[<prev] [next>] [<thread-prev] [thread-next>] [day] [month] [year] [list]
Message-ID: <3d9dceab-82c8-4811-9be2-7571d09a9e76@huaweicloud.com>
Date: Mon, 20 Oct 2025 17:13:07 +0800
From: Chen Ridong <chenridong@...weicloud.com>
To: Waiman Long <llong@...hat.com>, tj@...nel.org, hannes@...xchg.org,
mkoutny@...e.com
Cc: cgups@...r.kernel.org, linux-kernel@...r.kernel.org,
lujialin4@...wei.com, chenridong@...wei.com
Subject: Re: [PATCH -next RFC 14/16] cpuset: fix isolcpus stay in root when
isolated partition changes to root
On 2025/10/20 11:06, Waiman Long wrote:
> On 9/28/25 3:13 AM, Chen Ridong wrote:
>> From: Chen Ridong <chenridong@...wei.com>
>>
>> A bug was detected with the following steps:
>>
>> # cd /sys/fs/cgroup/
>> # mkdir test
>> # echo 9 > test/cpuset.cpus
>> # echo isolated > test/cpuset.cpus.partition
>> # cat test/cpuset.cpus.partition
>> isolated
>> # cat test/cpuset.cpus
>> 9
>> # echo root > test/cpuset.cpus.partition
>> # cat test/cpuset.cpus
>> 9
>> # cat test/cpuset.cpus.partition
>> root
>>
>> CPU 9 was initially placed in an isolated partition. When the partition
>> type is changed from isolated to root, CPU 9 remains in what becomes a
>> valid root partition. This violates the rule that isolcpus can only be
>> assigned to isolated partitions.
>
> I am a bit confused at the beginning about this as it does not clearly state that CPU 9 was listed
> in the "isolcpus" boot command line parameter, but I believe this is what you mean here. Yes, there
> is a restriction that a boot time isolcpus CPU cannot be put into a non-isolated partition, though
> that will likely to be relaxed in the near future.
>
Yep, the CPU 9 was listed in the "isolcpus" boot command line parameter.

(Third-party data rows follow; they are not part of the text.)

Relaxed structures from a DFT study of Ag on W's site in free-standing monolayer 2H-WS2

They can include metastable forms and reference structures, such as a clean host or a free molecule. Learned potentials proposed many of the starting structures, and made any amorphous part.

A slab (AgS72W35, charge +2, net moment 1 μB), relaxed in r2SCAN+rVV10:
108
Lattice="19.0199 0 0 -9.5099 16.4717 0 0 0 19" pbc="T T F"
S 6.344 1.838 7.937
S 9.511 1.836 7.932
S 12.679 1.835 7.931
S -0.004 2.006 7.916
S -1.595 4.646 7.929
S 1.601 4.64 7.931
S 4.764 4.574 7.937
S 7.929 4.577 7.935
S 11.094 4.577 7.934
S 14.26 4.573 7.933
S -3.176 7.334 7.933
S 0.001 7.347 7.932
S 3.177 7.333 7.934
S 6.346 7.318 7.932
S 9.511 7.318 7.934
S 12.676 7.318 7.931
S -4.746 10.054 7.933
S -1.582 10.067 7.932
S 1.581 10.066 7.932
S 4.744 10.051 7.931
S 7.93 10.062 7.931
S 11.091 10.062 7.933
S -6.284 12.767 7.929
S -3.147 12.798 7.932
S -0.001 12.807 7.932
S 3.144 12.796 7.927
S 6.285 12.759 7.926
S -7.775 15.464 7.917
S -4.691 15.537 7.931
S 4.683 15.535 7.926
S 7.76 15.461 7.887
S -1.571 15.556 7.934
S 1.567 15.554 7.932
S 3.153 1.82 7.965
S 15.877 1.816 7.952
S 9.511 12.841 7.952
W 6.367 0.006 9.503
W 9.51 0.006 9.5
W 12.65 0.004 9.497
Ag 0.176 0.101 9.542
W 4.758 2.746 9.505
W 7.93 2.748 9.501
W 11.095 2.747 9.498
W 14.269 2.74 9.497
W -1.584 2.845 9.502
W 1.581 2.844 9.511
W 0.003 5.532 9.503
W 3.189 5.511 9.502
W 6.346 5.493 9.501
W 9.512 5.491 9.499
W 12.679 5.492 9.498
W 15.833 5.51 9.5
W -1.587 8.247 9.5
W 1.588 8.247 9.501
W 4.761 8.232 9.499
W 7.927 8.234 9.498
W 11.096 8.233 9.498
W 14.259 8.232 9.499
W -3.161 10.973 9.5
W -0.001 10.98 9.5
W 3.16 10.973 9.499
W 6.329 10.952 9.497
W 9.508 10.986 9.496
W 12.689 10.956 9.499
W -7.837 13.677 9.502
W -4.717 13.707 9.503
W -1.574 13.723 9.501
W 1.574 13.721 9.499
W 4.716 13.703 9.495
W 7.834 13.7 9.488
W -6.256 16.418 9.511
W 6.273 16.405 9.487
S 15.874 1.81 11.038
S 9.505 12.842 11.038
S 3.158 1.823 11.054
S 6.348 1.838 11.068
S 9.514 1.836 11.067
S 12.681 1.835 11.064
S -0.005 2.029 11.113
S -1.599 4.648 11.074
S 1.602 4.648 11.078
S 4.766 4.578 11.068
S 7.931 4.578 11.065
S 11.095 4.577 11.063
S 14.259 4.571 11.063
S -3.177 7.334 11.066
S 0 7.349 11.071
S 3.178 7.335 11.067
S 6.348 7.32 11.067
S 9.512 7.319 11.063
S 12.675 7.318 11.066
S -4.747 10.052 11.066
S -1.582 10.067 11.069
S 1.582 10.068 11.068
S 4.746 10.053 11.065
S 7.93 10.063 11.063
S 11.089 10.062 11.063
S -6.284 12.763 11.074
S -3.145 12.797 11.071
S 0.001 12.807 11.068
S 3.148 12.798 11.068
S 6.29 12.765 11.061
S -7.755 15.452 11.113
S -4.683 15.534 11.079
S 4.691 15.536 11.061
S 7.774 15.468 11.084
S -1.568 15.556 11.068
S 1.57 15.554 11.066

A slab (AgS72W35, charge +2, net moment 3 μB), relaxed in r2SCAN+rVV10:
108
Lattice="19.0199 0 0 -9.5099 16.4717 0 0 0 19" pbc="T T F"
S 6.339 1.837 7.932
S 9.51 1.835 7.931
S 12.681 1.837 7.933
S 0 2.051 7.896
S 4.761 4.575 7.933
S 7.926 4.575 7.933
S 11.094 4.575 7.934
S 14.259 4.575 7.933
S -1.598 4.66 7.922
S 1.598 4.66 7.922
S -3.178 7.341 7.932
S 3.178 7.342 7.932
S 6.343 7.316 7.931
S 9.51 7.312 7.932
S 12.676 7.316 7.931
S 0 7.36 7.928
S 7.923 10.049 7.933
S 11.096 10.049 7.932
S -4.751 10.059 7.931
S -1.584 10.077 7.931
S 1.584 10.077 7.931
S 4.75 10.06 7.932
S -6.305 12.776 7.923
S -3.154 12.805 7.93
S 0 12.815 7.931
S 3.154 12.805 7.932
S 6.305 12.777 7.925
S 9.509 12.788 7.941
S -7.825 15.486 7.934
S -4.708 15.537 7.923
S 4.708 15.536 7.925
S 7.825 15.486 7.936
S -1.576 15.56 7.933
S 1.577 15.56 7.934
S 3.143 1.824 7.954
S 15.877 1.823 7.956
W 6.353 0.007 9.498
W 9.51 0.009 9.499
W 12.666 0.007 9.5
Ag 0 0.119 9.501
W 4.751 2.745 9.498
W 7.926 2.746 9.498
W 11.094 2.746 9.499
W 14.269 2.745 9.499
W -1.586 2.865 9.499
W 1.586 2.865 9.499
W 0 5.545 9.498
W 3.187 5.517 9.498
W 6.341 5.491 9.498
W 9.51 5.487 9.498
W 12.678 5.491 9.499
W 15.832 5.517 9.499
W 4.762 8.237 9.498
W 7.925 8.225 9.498
W 11.094 8.225 9.498
W 14.257 8.237 9.498
W -1.589 8.256 9.498
W 1.588 8.256 9.498
W -3.167 10.98 9.498
W 0 10.989 9.498
W 3.167 10.98 9.499
W 6.333 10.96 9.499
W 9.51 10.958 9.499
W 12.686 10.96 9.499
W -7.883 13.65 9.499
W -4.732 13.712 9.498
W -1.578 13.727 9.498
W 1.578 13.727 9.499
W 4.732 13.712 9.5
W 7.883 13.651 9.5
W -6.274 16.418 9.499
W 6.273 16.417 9.5
S 3.143 1.825 11.043
S 15.877 1.824 11.044
S 6.339 1.837 11.064
S 9.51 1.835 11.066
S 12.68 1.837 11.065
S 0 2.054 11.104
S 4.761 4.575 11.063
S 7.926 4.575 11.063
S 11.094 4.575 11.063
S 14.259 4.576 11.064
S -1.598 4.661 11.076
S 1.598 4.66 11.075
S -3.178 7.342 11.065
S 3.178 7.342 11.065
S 6.343 7.316 11.066
S 9.51 7.312 11.064
S 12.677 7.316 11.066
S 0 7.36 11.068
S 7.923 10.048 11.066
S 11.096 10.048 11.065
S -4.75 10.059 11.066
S -1.584 10.077 11.066
S 1.584 10.077 11.066
S 4.75 10.059 11.066
S -6.304 12.776 11.074
S -3.154 12.804 11.066
S 0 12.814 11.066
S 3.154 12.804 11.067
S 6.305 12.776 11.075
S 9.51 12.788 11.058
S -7.825 15.486 11.064
S -4.707 15.536 11.074
S 4.707 15.537 11.075
S 7.825 15.487 11.065
S -1.577 15.56 11.063
S 1.576 15.56 11.064

A slab (AgS72W35, net moment 1 μB), relaxed in r2SCAN+rVV10:
108
Lattice="19.0199 0 0 -9.5099 16.4717 0 0 0 19" pbc="T T F"
S 7.611 15.376 7.838
S 3.177 1.835 8.047
S 6.35 1.838 8.034
S 9.51 1.834 8.03
S 12.677 1.834 8.017
S 15.884 1.812 8.025
S 0.02 2.022 7.958
S -1.594 4.639 8.017
S 1.607 4.632 8.027
S 4.766 4.58 8.034
S 7.93 4.578 8.032
S 11.095 4.577 8.026
S 14.264 4.572 8.018
S -3.174 7.335 8.021
S 0 7.342 8.023
S 3.172 7.331 8.027
S 6.344 7.318 8.029
S 9.511 7.32 8.026
S 12.677 7.319 8.023
S 4.729 10.04 8.02
S -4.744 10.055 8.021
S -1.586 10.066 8.024
S 1.57 10.06 8.025
S 7.926 10.062 8.016
S 11.091 10.067 8.017
S 6.256 12.73 8.002
S -6.289 12.771 8.016
S -3.151 12.8 8.023
S -0.013 12.802 8.025
S 3.121 12.783 8.011
S 9.51 12.849 8.023
S -7.747 15.477 7.955
S -4.694 15.548 8.027
S 1.55 15.548 8.021
S 4.643 15.524 8.003
S -1.575 15.553 8.027
Ag 9.355 16.38 9.257
W 7.818 13.706 9.539
W 6.269 16.39 9.539
W 6.37 0.001 9.595
W 9.504 0.001 9.594
W 7.932 2.75 9.597
W 11.099 2.746 9.588
W 14.278 2.734 9.573
W -1.534 2.813 9.576
W 1.603 2.814 9.597
W 4.765 2.752 9.599
W -3.183 5.511 9.582
W 0.001 5.527 9.589
W 3.186 5.516 9.595
W 6.348 5.494 9.597
W 9.514 5.493 9.592
W 12.682 5.488 9.586
W -1.588 8.244 9.59
W 1.582 8.242 9.593
W 4.753 8.23 9.593
W 7.928 8.239 9.588
W 11.094 8.239 9.585
W 14.262 8.234 9.587
W 6.315 10.942 9.578
W -6.329 10.96 9.581
W -3.164 10.975 9.59
W -0.008 10.977 9.593
W 3.149 10.968 9.588
W 9.507 10.998 9.572
W -7.841 13.737 9.573
W -4.723 13.709 9.588
W -1.581 13.721 9.594
W 1.563 13.715 9.588
W 4.694 13.691 9.57
W -6.272 16.454 9.595
W 3.124 16.47 9.579
S 3.168 1.829 11.148
S 12.692 1.831 11.144
S 15.894 1.786 11.094
S -1.598 4.622 11.145
S 14.269 4.56 11.143
S 12.676 7.319 11.15
S 7.932 10.076 11.143
S 11.084 10.078 11.142
S -6.307 12.778 11.144
S 6.285 12.764 11.124
S 9.495 12.871 11.093
S 4.687 15.532 11.124
S 6.35 1.835 11.162
S 9.518 1.835 11.157
S 0.007 1.977 11.159
S 1.6 4.63 11.158
S 4.765 4.583 11.162
S 7.934 4.581 11.159
S 11.101 4.576 11.152
S -3.176 7.328 11.152
S -0.004 7.339 11.159
S 3.172 7.333 11.162
S 6.348 7.325 11.157
S 9.513 7.326 11.151
S -4.752 10.057 11.152
S -1.588 10.064 11.159
S 1.574 10.063 11.159
S 4.739 10.052 11.154
S -3.156 12.799 11.159
S -0.008 12.803 11.16
S 3.139 12.793 11.154
S 7.724 15.44 11.155
S -7.797 15.491 11.156
S -4.702 15.542 11.157
S 1.565 15.549 11.155
S -1.574 15.552 11.162

A slab (AgS72W35, net moment 3 μB), relaxed in r2SCAN+rVV10:
108
Lattice="19.0199 0 0 -9.5099 16.4717 0 0 0 19" pbc="T T F"
S 6.348 1.835 7.937
S 9.515 1.833 7.939
S 12.683 1.832 7.939
S -0.006 2.023 7.893
S -1.595 4.644 7.931
S 1.6 4.641 7.929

> Anyway, it is a real corner case. I also don't believe commit f28e22441f35 is the one that
> introduced this issue as the restriction was added later on via commit 4a74e418881f ("cgroup/cpuset:
> Check partition conflict with housekeeping setup").
>
> As you have added a Fixes tag, it should be moved to the front of the series as it is likely to be
> backported to stable. Putting it near the end of a series with a lot of changes in between will make
> it harder to backport to the stable kernels.
>
Maybe I should find some way to fix this issue first.
>> Fix the issue by re-enabling partition validation, which performs
>> comprehensive partition error checking. In the scenario described above,
>> this change causes the operation to fail with housekeeping conflicts,
>> preventing the invalid configuration.
> From the code diff below, I don't know how you re-enable partition validation.
>
When a valid local partition has its type changed (e.g., from "isolated" to "root"), the
remote_partition_enable function is not invoked again. Consequently, the critical check for whether
the partition can be enabled is skipped during this process.
echo isolated > test/cpuset.cpus.partition
echo root > test/cpuset.cpus.partition
>>
>> Additionally, when enable a local partition, the warning for tmp->addmask
>> not being a subset of parent's effective CPUs was removed. This warning was
>> triggered during local partition re-enablement because the CPUs were
>> already added to exclusive_cpus during the previous enable operation. The
>> subset check is not applicable in this re-enablement scenario.
>
> That should be in the new code that you introduce in this series. So it either be integrated into
> one of your earlier patches or be separated out as a separate patch without the Fixes tag as it is
> not applicable for the stable releases.
>
> Cheers,
> Longman
>
Okay, I will try to integrate it into earlier patches.
>>
>> Fixes: f28e22441f35 ("cgroup/cpuset: Add a new isolated cpus.partition type")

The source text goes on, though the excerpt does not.